> **Task brief**:
Given the material below, return only the lines starting at the line with "r2SCAN | 9×9×1 | 98 s on 2 CPUs" and ending at the line with "As 1a (0, 0, 0.6830), 1c", exactly as they appear.

##### Records for the exercise

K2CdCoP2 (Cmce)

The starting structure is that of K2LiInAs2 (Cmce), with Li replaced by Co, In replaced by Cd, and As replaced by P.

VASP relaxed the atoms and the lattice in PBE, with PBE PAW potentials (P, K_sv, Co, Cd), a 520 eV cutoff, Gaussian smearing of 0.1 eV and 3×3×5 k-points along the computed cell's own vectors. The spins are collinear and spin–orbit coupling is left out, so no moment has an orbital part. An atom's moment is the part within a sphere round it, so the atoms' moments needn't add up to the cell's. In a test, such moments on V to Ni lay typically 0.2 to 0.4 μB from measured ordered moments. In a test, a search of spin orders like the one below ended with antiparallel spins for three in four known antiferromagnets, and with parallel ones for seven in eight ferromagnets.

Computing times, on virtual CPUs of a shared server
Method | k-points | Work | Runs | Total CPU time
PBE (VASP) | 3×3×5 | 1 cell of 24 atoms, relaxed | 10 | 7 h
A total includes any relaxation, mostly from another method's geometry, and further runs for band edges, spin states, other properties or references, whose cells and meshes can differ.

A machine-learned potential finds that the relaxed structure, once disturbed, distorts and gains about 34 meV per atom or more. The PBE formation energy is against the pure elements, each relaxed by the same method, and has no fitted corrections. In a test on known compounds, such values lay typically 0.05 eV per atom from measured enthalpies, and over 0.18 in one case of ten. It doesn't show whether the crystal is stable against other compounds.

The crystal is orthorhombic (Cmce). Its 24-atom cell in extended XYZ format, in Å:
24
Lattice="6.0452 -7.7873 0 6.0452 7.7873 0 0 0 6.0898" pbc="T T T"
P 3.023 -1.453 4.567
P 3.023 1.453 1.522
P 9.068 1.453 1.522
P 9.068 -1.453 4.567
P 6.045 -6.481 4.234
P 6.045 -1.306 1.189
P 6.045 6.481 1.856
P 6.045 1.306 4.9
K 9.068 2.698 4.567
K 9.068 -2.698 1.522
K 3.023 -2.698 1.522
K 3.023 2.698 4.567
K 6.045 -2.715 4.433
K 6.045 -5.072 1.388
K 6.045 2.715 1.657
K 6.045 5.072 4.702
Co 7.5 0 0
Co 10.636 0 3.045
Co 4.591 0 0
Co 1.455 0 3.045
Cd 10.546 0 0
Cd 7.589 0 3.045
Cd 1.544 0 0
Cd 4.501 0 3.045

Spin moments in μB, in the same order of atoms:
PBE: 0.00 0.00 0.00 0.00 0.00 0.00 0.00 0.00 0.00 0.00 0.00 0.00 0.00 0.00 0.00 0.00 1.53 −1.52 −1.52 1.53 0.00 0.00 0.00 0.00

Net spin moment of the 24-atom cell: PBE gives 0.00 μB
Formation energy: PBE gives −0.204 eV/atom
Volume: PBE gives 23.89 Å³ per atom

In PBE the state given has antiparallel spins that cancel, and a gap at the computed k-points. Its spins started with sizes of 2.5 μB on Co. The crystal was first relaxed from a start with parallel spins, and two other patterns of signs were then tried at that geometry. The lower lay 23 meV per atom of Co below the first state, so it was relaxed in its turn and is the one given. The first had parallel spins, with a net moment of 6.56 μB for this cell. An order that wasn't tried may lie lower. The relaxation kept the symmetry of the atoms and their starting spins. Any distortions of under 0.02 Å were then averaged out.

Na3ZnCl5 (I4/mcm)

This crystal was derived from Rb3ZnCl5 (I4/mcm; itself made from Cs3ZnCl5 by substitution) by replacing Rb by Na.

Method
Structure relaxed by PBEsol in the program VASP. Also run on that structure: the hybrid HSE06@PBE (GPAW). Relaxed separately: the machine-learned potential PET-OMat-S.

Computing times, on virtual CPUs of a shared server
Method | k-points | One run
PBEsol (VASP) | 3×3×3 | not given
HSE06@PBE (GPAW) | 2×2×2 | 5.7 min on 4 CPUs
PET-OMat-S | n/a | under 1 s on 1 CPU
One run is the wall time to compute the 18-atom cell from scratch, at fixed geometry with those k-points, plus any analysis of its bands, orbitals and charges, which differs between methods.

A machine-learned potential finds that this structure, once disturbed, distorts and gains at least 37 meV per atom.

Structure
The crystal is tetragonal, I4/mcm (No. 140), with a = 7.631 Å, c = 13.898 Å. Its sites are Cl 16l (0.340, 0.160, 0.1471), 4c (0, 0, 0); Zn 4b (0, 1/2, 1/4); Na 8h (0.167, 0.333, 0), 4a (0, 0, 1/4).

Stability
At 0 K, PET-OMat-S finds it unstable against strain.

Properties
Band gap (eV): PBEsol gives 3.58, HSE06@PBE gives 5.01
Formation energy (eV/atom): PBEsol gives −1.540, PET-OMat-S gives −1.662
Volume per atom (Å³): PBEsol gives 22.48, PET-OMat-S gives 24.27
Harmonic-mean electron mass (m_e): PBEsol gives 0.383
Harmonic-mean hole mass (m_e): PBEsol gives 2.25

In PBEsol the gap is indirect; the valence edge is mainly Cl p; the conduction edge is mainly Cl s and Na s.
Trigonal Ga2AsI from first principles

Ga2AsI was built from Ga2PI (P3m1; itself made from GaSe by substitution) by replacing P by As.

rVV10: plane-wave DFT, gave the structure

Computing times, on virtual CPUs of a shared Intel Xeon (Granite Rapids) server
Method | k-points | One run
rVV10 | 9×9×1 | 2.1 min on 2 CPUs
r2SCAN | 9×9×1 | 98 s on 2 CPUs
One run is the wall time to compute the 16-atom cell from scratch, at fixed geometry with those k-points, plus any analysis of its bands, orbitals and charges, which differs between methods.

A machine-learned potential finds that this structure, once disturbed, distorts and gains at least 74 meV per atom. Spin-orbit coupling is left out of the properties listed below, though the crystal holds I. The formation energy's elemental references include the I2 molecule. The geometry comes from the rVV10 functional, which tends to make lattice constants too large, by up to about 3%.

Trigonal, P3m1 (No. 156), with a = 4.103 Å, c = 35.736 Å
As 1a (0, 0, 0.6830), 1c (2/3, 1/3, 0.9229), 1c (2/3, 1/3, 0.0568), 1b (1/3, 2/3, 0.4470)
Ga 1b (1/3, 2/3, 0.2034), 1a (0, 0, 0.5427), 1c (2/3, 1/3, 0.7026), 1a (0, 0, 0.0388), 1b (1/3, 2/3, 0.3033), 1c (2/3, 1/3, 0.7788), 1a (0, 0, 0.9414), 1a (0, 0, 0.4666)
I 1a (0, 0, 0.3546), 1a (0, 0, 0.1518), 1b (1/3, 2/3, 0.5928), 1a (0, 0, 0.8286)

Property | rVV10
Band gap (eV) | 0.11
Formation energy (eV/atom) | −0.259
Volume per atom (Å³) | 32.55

##########

> **Solution**:
r2SCAN | 9×9×1 | 98 s on 2 CPUs
One run is the wall time to compute the 16-atom cell from scratch, at fixed geometry with those k-points, plus any analysis of its bands, orbitals and charges, which differs between methods.

A machine-learned potential finds that this structure, once disturbed, distorts and gains at least 74 meV per atom. Spin-orbit coupling is left out of the properties listed below, though the crystal holds I. The formation energy's elemental references include the I2 molecule. The geometry comes from the rVV10 functional, which tends to make lattice constants too large, by up to about 3%.

Trigonal, P3m1 (No. 156), with a = 4.103 Å, c = 35.736 Å
As 1a (0, 0, 0.6830), 1c (2/3, 1/3, 0.9229), 1c (2/3, 1/3, 0.0568), 1b (1/3, 2/3, 0.4470)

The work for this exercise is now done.